Thursday, February 24, 2005

Yukos

This is a story that we'll keep reading more and more about. I think the blogosphere will start digging up stuff on this. I know that Cheney wined and dined this guy, Mikhail Khodorkovsky, before he was behind bars. I want to know more about the whole thing.
Much of the contact with the oligarchs--in particular, Khodorkovsky--has taken place under the auspices of The Carlyle Group, the Washington-based private equity fund that, with more than $17.5 billion under management and investments in thirteen countries across three continents, is among the world's largest.

Carlyle's ties to both Bush administrations are many and well known. James A. Baker III, secretary of state under Bush pere and today the younger Bush's special envoy on Iraqi debt, serves Carlyle as its "Senior Counselor," having joined the group in 1993. George H.W. Bush himself held the position of "Senior Adviser" at the firm from 1999 until 2003; other Carlyle officials include his former budget director, Dick Darman, as well as Frank Carlucci, who served as secretary of defense during his vice presidency.

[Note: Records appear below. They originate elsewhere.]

DFT results

Task: estimate the HISS result for Na$_{2}$MgSnSe$_{4}$ (I-4).
Answer: theoretical minimum direct band gap 3.063 eV

Q: What does PET-OMAD-S (machine-learned potential) give for Ag$_{2}$HfS$_{2}$Te (C2/m)?
A: The bulk modulus B is 35 GPa.

Q: What does r2SCAN meta-GGA give for sulfur on the phosphorus site (SP) (site 3 of 3) in B$_{5}$P$_{3}$AsSb (R3m) (1 of 12 replaced)?
A: The substitution energy E$_{sub}$ is 1.74 eV.

Task: estimate the r²SCAN+SOC result for BaSrHfS$_{4}$ (Cmmm) (remark: doubtful).
Answer: direction-averaged hole mass m$_{h}$ (harmonic mean) 0.874 mₑ

Q: What does DFT (PBEsol) give for the neutral platinum vacancy (VPt) in Co$_{2}$Pt$_{3}$Ni (P-3) (relative to the pure elements, supercell of 36 atoms)?
A: The defect formation enthalpy ΔH$_{f}$ is 1.75 eV.

Q: What does r²SCAN+D3(BJ) give for the neutral sulfur vacancy (VS) (site 4 of 4) in Pt$_{2}$S$_{2}$SeTe (P3m1) (relative to the pure elements, supercell of 36 atoms)?
A: The defect formation enthalpy ΔH$_{f}$ is 1.51 eV.

Task: estimate the r2SCAN meta-GGA result for BaPbSn$_{2}$O$_{6}$ (Pmm2).
Answer: unit-cell edge length a 4.118 angstrom, lattice parameter b 8.218 angstrom and c-axis length 4.115 angstrom

Q: What does HSE06 hybrid DFT give for the CsCu$_{2}$Cl$_{2}$I(100) surface (P2$_{1}$/m) (7.1 Å thick layer)?
A: The E$_{vac}$ − E$_{VBM}$ is 5.32 eV.

Task: estimate the HSE06 hybrid DFT result for the (11-20) surface of GaAl3PSb3 (R3m) (6.4 Å film).
Answer: theoretical E$_{g}$ 0.69 eV

Q: What does PET-OMAD-S (machine-learned potential) give for ZrRh$_{5}$In$_{4}$ (P4/mmm)?
A: The E$_{f}$ is -0.54 eV per atom.

Q: What does OFR2 give for a neutral Nb monovacancy (V_Nb) in NbHfO4 (P-42_1m) (24-atom supercell, referenced to the pure elements) (remark: doubtful: it includes the strain energy of another functional's geometry)?
A: The defect formation enthalpy ΔH$_{f}$ is 4.22 eV.

Task: estimate the HSE06 hybrid DFT result for CoPtF$_{6}$ (P-31c).
Answer: E$_{f}$ -1.88 eV per atom

Q: What does SevenNet-l3i5 (machine-learned potential) give for a neutral tungsten-on-hafnium antisite defect (WHf) in HfWN (P3m1) (relative to the pure elements, supercell of 27 atoms)?
A: The defect formation enthalpy ΔH$_{f}$ is 1.05 eV.

Q: What does DFT (PBEsol) give for a neutral cobalt-on-platinum antisite defect (CoPt) in Nb$_{2}$CoPt (P4/mmm) (relative to the pure elements, supercell of 32 atoms)?
A: The defect formation enthalpy ΔH$_{f}$ is 1.33 eV.

Q: What does r2SCAN meta-GGA give for BeRuSi (Fmm2)?
A: The unit-cell edge length a is 4.187 angstrom, the lattice parameter b is 4.188 angstrom, the c-axis length is 7.622 angstrom, the density ρ is 6.867 g/cm3, the mean nearest-neighbour distance is 2.439 angstrom and the mean nearest-neighbour (NN) distance of ruthenium for a coordination number of 10 is 2.468 angstrom.

Q: What does r2SCAN meta-GGA give for CaMgTaN$_{3}$ (P2$_{1}$/m)?
A: The electron effective mass is 0.51 mₑ.

Q: What does HSE06 hybrid DFT give for padmaite (PdBiSe)?
A: The density of states within about 0.4 eV of the Fermi energy is 0.336 states/eV per atom.

Task: estimate the HSE12s result for the neutral tungsten vacancy (VW) in Ta$_{2}$WSi$_{2}$ (P4/mbm) (supercell of 30 atoms).
Answer: density of states within about 0.4 eV of the Fermi energy 0.429 states/eV per atom

Q: What does r2SCAN meta-GGA give for In substituting for Ta in NiTa2O6 (P42/mnm) (1 in 8)?
A: The total magnetization of the cell is 6 Bohr magnetons and the maximum spin magnetic moment on a single atom is 1.668 Bohr magnetons.

Q: What does DFT (PBEsol) give for Nb$_{2}$Co$_{2}$Cu (P4/mbm)?
A: The density of states within about 0.4 eV of the Fermi energy is 0.861 states/eV per atom, the Voigt–Reuss–Hill shear modulus is 67.12 GPa, the VRH-averaged elastic modulus E is 181.9 GPa, the single-crystal elastic constant C11 is 266.4 GPa, the single-crystal elastic constant C12 is 160.4 GPa and the single-crystal elastic constant C13 is 191.6 GPa.

Q: What does rVV10 give for an ultrathin sheet of MnCo$_{2}$Se$_{6}$ (C2/m) (2 layers thick)?
A: The density of states within about 0.2 eV of the Fermi energy is 0.490 states/eV per atom, the spin polarization P close to the Fermi level is 8.80 % and the maximum spin magnetic moment on a single atom is 2.790 Bohr magnetons.

Task: estimate the r2SCAN meta-GGA result for the neutral silicon vacancy (VSi) in CaZnSi (P6$_{3}$/mmc) (relative to the pure elements, supercell of 24 atoms).
Answer: defect formation enthalpy ΔH$_{f}$ 2.25 eV

Task: estimate the DFT (PBEsol) result for Sr$_{3}$CaSc$_{2}$Ag$_{8}$Ge$_{6}$ (Fmm2).
Answer: E$_{f}$ -0.37 eV per atom

Task: estimate the DFT-LDA result for the (100) surface of Ga2Al3P5 (C2) (17.3 Å film) (remark: doubtful: it includes the strain energy of another functional's geometry).
Answer: surface energy 1.64 J m⁻²

Task: estimate the HSE06 hybrid DFT result for a sheet of CrGaSe3 (Cmc21) (1 layer) (remark: doubtful: the run may have ended in a false, metastable or unconverged electronic or spin state).
Answer: theoretical E$_{g}$ 1.27 eV

Q: What does PBEsol+SOC give for the (11-20) surface of NdTlS2 (R-3m) (4.1 Å film)?
A: The electron affinity is 4.25 eV.

Q: What does DFT-LDA give for iron on the iridium site (FeIr) (site 1 of 2) in SrIr$_{2}$P$_{2}$ (P3$_{2}$) (1 of 18 replaced) (remark: doubtful)?
A: The theoretical maximum gap around the Fermi energy is 0.229 eV.

Task: estimate the r2SCAN meta-GGA result for the neutral indium vacancy (VIn) in FrTl$_{2}$In (P2$_{1}$/m) (supercell of 32 atoms).
Answer: density of states within about 0.4 eV of the Fermi energy 0.467 states/eV per atom

Task: estimate the r2SCAN meta-GGA result for V$_{2}$PdNi (Cmmm).
Answer: bulk modulus B 220 GPa

Q: What does r2SCAN meta-GGA give for a (11-20) surface slab of TiAuAl (slab thickness of about 9 Å)?
A: The work function Φ is 4.66 eV.

Task: estimate the r2SCAN meta-GGA result for palladium on the iridium site (PdIr) (next to 4 Ir, 6 Ta and 2 W) in Ta$_{3}$WIr$_{4}$ (Pmmm) (1 of 16 replaced).
Answer: density of states within about 0.4 eV of the Fermi energy 0.588 states/eV per atom

Q: What does r²SCAN+SOC give for TaPt$_{9}$Cu$_{2}$ (P4/mmm)?
A: The density of states within about 0.4 eV of the Fermi energy is 0.820 states/eV per atom.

In November 2001, two months after the terrorist attacks on New York and Washington, Khodorkovsky was invited to a lavish Carlyle dinner in London, where he chatted with the former president Bush. Three months later, in February 2002, the oligarch dined again with Bush, this time in a more intimate setting: a private lunch at a Houston country club, a small gathering to introduce the Russian oilman to the former president's friends in the local oil community. That April, Khodorkovsky's bank announced its intention to invest $50 million in The Carlyle Group, and he was appointed to the fund's energy board. In June 2003 came the real coup, a dinner at a private home in Beaver Creek, Colorado, the "top-dollar, ultra-plush luxury resort" (as a local paper calls it) just up the valley from Vail. This time, the gathering of a dozen or so included a man with a singular interest in the future of Russia and the petrochemicals industry: Vice President Dick Cheney.